## Task item
Please answer these questions from the passage on antitrust immunity below, numbering the answers the same way.
1. On what date did the Supreme Court decide United Mine Workers of America v. Pennington?
2. Which act's antitrust immunity would H.R. 3955 significantly extend?
3. For whom would H.R. 3955 provide an exemption that is available to no other unions in the country?

It is of particular interest that within the last month the Supreme Court held in United Mine Workers of America v. Pennington 33 U.S.L. Week 4520 (U.S. June 7, 1965), that the antitrust exemption afforded unions by the Clayton Act and the Norris-La Guardia Act does not extend to agreements between unions and one set of employers to impose a certain wage scale on other bargaining units. H.R. 3955 would thus not only constitute a significant extension of the antitrust immunity afforded by the Fishermen's Cooperative Marketing Act, but it would also provide an exemption for crew members and their employers that is available to no other unions in this country. We see no basis in equity or logic for this unprecedented extension of antitrust immunity to one favored group in our economy.

## Data supplied
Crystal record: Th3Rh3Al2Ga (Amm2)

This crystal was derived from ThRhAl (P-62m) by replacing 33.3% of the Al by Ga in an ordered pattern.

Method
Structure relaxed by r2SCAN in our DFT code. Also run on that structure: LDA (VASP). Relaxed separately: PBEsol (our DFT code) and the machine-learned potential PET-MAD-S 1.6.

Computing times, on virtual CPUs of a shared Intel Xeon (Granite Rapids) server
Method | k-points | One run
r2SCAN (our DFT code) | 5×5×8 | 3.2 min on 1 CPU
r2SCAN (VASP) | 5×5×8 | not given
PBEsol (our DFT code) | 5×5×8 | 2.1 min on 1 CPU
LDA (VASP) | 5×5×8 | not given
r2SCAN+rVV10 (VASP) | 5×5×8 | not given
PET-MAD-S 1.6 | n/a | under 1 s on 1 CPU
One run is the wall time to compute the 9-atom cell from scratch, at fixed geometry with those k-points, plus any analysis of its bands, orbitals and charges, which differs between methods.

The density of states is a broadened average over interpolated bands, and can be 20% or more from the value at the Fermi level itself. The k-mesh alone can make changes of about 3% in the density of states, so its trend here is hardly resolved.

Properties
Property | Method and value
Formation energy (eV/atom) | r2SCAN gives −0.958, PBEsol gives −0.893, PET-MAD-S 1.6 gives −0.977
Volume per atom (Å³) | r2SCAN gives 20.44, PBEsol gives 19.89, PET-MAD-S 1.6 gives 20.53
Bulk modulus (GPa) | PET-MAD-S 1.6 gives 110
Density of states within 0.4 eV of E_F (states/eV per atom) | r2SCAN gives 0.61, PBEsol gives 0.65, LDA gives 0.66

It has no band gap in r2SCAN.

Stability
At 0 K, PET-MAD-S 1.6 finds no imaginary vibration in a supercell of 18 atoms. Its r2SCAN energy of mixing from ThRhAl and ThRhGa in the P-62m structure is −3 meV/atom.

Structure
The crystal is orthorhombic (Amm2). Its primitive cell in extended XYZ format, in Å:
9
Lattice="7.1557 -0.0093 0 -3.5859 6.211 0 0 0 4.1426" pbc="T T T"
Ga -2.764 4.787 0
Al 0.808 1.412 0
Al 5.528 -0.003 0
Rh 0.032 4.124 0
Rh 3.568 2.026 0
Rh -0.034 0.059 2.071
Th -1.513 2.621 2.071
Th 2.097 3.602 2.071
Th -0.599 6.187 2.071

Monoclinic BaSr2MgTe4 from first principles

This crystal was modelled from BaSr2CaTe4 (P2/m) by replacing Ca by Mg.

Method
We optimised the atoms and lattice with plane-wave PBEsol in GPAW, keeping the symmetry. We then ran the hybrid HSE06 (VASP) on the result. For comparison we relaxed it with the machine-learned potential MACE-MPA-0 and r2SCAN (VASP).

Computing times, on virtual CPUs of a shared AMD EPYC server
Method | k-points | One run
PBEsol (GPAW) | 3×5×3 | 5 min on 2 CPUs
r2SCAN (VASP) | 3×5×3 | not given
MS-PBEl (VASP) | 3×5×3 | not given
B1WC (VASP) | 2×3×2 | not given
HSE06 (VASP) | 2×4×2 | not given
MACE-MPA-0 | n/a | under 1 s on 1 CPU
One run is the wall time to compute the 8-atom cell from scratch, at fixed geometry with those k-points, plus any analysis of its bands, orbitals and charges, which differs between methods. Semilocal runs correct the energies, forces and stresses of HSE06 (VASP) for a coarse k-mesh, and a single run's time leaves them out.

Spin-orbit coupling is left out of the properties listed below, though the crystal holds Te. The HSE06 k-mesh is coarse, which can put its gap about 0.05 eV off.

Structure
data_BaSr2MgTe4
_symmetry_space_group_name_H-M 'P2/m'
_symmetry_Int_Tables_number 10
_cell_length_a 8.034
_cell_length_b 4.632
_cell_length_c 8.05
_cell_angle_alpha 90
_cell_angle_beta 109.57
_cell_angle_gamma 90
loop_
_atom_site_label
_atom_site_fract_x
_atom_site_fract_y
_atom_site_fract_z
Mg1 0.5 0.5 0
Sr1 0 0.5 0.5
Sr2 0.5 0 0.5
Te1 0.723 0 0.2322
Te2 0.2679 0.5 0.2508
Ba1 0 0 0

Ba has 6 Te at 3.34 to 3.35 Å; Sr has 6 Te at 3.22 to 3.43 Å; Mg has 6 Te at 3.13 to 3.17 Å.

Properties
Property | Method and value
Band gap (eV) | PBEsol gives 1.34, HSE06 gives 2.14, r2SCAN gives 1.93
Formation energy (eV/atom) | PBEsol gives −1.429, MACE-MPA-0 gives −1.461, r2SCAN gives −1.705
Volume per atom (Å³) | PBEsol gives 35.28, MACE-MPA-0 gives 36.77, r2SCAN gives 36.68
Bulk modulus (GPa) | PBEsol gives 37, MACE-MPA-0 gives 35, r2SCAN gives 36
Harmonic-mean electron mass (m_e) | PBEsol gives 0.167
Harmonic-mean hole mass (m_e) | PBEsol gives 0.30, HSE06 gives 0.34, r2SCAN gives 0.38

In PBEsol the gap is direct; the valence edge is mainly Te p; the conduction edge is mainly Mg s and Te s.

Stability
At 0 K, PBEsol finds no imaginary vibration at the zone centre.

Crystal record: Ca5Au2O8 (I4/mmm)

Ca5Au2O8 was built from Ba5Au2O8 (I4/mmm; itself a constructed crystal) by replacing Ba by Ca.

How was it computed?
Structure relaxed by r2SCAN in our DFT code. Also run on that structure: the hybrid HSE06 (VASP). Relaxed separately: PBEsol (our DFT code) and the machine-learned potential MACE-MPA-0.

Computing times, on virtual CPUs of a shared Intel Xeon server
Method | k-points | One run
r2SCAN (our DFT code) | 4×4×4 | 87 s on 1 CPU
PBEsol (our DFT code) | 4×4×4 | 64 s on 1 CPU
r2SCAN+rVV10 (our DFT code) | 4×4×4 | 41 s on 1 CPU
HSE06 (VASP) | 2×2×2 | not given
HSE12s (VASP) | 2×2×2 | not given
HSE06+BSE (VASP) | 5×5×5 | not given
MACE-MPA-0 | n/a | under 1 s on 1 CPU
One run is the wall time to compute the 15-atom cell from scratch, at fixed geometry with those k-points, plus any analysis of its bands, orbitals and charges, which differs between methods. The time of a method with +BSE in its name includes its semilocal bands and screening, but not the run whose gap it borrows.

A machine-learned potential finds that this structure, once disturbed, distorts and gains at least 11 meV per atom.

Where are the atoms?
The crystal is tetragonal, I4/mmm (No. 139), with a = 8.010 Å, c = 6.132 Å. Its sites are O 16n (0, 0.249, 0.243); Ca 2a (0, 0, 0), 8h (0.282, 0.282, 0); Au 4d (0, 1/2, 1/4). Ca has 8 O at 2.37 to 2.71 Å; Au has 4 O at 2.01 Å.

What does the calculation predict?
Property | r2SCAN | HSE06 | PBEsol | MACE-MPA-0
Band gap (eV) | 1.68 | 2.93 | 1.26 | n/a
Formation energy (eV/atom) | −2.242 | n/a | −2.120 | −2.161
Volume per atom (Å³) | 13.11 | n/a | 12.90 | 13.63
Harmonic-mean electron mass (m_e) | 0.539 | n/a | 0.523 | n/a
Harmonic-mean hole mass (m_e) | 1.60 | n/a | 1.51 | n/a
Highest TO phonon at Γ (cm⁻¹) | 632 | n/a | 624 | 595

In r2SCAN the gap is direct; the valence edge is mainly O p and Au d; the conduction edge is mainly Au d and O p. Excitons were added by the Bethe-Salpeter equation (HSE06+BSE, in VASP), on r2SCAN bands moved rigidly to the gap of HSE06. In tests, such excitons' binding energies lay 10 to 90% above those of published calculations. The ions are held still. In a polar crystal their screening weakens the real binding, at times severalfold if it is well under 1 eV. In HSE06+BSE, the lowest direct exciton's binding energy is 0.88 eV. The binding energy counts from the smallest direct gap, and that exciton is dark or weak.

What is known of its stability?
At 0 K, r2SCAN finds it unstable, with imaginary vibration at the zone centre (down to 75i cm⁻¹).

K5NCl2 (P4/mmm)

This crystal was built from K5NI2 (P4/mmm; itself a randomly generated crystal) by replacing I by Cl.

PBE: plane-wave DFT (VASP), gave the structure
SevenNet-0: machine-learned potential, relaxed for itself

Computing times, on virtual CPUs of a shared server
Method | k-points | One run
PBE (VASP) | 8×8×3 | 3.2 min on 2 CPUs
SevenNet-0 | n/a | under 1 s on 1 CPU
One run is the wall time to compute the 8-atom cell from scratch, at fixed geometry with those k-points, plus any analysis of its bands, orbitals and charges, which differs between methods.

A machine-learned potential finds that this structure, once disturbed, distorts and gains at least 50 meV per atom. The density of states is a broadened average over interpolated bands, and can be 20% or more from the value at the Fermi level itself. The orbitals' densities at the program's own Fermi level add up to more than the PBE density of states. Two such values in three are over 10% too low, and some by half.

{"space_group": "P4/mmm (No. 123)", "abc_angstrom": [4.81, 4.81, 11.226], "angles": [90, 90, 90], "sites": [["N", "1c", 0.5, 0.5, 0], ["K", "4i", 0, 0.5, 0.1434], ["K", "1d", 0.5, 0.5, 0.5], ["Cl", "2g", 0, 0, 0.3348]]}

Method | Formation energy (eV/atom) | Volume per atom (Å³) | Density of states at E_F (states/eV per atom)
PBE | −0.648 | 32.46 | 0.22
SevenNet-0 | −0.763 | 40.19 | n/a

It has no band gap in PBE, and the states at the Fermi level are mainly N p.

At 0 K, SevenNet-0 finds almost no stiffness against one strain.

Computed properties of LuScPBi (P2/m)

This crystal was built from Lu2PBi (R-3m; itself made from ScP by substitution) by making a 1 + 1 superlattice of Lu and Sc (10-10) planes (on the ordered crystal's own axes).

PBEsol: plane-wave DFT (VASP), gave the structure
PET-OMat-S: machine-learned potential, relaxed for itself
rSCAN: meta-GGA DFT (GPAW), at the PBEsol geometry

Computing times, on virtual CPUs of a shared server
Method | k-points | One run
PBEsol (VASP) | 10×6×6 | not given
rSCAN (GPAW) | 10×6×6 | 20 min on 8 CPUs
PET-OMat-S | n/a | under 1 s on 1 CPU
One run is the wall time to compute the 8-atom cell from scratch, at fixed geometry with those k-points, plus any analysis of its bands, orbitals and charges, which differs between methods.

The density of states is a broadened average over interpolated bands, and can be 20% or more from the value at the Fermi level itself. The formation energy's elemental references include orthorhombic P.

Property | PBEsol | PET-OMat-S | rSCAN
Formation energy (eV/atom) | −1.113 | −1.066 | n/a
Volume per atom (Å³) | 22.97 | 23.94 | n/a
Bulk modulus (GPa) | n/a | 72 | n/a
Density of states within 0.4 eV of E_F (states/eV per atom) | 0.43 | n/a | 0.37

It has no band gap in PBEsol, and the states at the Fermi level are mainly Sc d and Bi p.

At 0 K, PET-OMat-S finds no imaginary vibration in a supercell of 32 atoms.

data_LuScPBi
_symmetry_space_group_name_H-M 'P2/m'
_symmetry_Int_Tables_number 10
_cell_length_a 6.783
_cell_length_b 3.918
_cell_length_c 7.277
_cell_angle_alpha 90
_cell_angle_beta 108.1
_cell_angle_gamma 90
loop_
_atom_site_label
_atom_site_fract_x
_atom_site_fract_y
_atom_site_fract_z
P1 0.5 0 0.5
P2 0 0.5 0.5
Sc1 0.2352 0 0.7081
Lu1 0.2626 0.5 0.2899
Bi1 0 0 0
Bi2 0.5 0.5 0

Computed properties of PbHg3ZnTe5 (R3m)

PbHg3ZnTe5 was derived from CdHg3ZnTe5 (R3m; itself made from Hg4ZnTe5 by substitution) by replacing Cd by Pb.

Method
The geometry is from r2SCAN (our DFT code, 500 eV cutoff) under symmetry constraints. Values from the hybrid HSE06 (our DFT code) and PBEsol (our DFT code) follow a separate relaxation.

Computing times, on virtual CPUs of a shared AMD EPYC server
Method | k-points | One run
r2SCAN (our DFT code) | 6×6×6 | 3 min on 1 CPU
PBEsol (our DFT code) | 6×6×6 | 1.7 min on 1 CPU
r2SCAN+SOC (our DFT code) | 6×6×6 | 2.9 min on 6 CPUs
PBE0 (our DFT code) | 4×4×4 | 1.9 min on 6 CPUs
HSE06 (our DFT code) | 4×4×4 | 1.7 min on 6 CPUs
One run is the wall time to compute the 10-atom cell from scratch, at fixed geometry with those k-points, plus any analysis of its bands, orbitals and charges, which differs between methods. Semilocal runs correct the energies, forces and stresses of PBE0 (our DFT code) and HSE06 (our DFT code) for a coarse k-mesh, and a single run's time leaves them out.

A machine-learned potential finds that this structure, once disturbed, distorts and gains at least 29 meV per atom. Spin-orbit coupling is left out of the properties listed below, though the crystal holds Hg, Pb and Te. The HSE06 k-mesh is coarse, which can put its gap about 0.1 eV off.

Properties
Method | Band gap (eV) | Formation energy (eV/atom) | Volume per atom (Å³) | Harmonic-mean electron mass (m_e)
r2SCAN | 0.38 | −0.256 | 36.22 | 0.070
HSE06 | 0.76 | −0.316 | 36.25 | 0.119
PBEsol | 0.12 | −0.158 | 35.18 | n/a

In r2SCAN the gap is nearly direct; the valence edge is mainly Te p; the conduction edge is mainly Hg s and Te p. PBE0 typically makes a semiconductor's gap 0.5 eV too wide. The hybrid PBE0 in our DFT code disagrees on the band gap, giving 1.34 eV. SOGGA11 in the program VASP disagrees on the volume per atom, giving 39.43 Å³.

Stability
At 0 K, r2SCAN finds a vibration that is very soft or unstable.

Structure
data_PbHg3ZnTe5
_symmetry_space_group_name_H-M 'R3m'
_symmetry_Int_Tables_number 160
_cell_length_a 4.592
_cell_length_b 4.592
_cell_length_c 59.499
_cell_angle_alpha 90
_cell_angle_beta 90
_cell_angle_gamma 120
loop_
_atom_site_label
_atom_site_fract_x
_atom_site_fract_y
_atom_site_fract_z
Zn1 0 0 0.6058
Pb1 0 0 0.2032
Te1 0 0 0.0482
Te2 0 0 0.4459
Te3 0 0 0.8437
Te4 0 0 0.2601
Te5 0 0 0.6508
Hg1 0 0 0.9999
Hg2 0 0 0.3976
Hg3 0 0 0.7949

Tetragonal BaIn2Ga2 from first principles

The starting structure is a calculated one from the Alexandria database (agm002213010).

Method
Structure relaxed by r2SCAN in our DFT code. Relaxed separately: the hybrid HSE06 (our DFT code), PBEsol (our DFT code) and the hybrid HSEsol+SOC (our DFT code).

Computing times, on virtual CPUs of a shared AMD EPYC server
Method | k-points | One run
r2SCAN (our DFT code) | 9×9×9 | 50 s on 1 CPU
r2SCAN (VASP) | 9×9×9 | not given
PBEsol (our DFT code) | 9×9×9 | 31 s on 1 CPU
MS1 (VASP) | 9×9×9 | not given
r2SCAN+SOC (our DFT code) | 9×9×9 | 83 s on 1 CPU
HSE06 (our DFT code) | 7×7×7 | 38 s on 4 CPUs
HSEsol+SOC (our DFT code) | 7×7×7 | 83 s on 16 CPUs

## Your solution
1. June 7, 1965.
2. The Fishermen's Cooperative Marketing Act.
3. Crew members and their employers.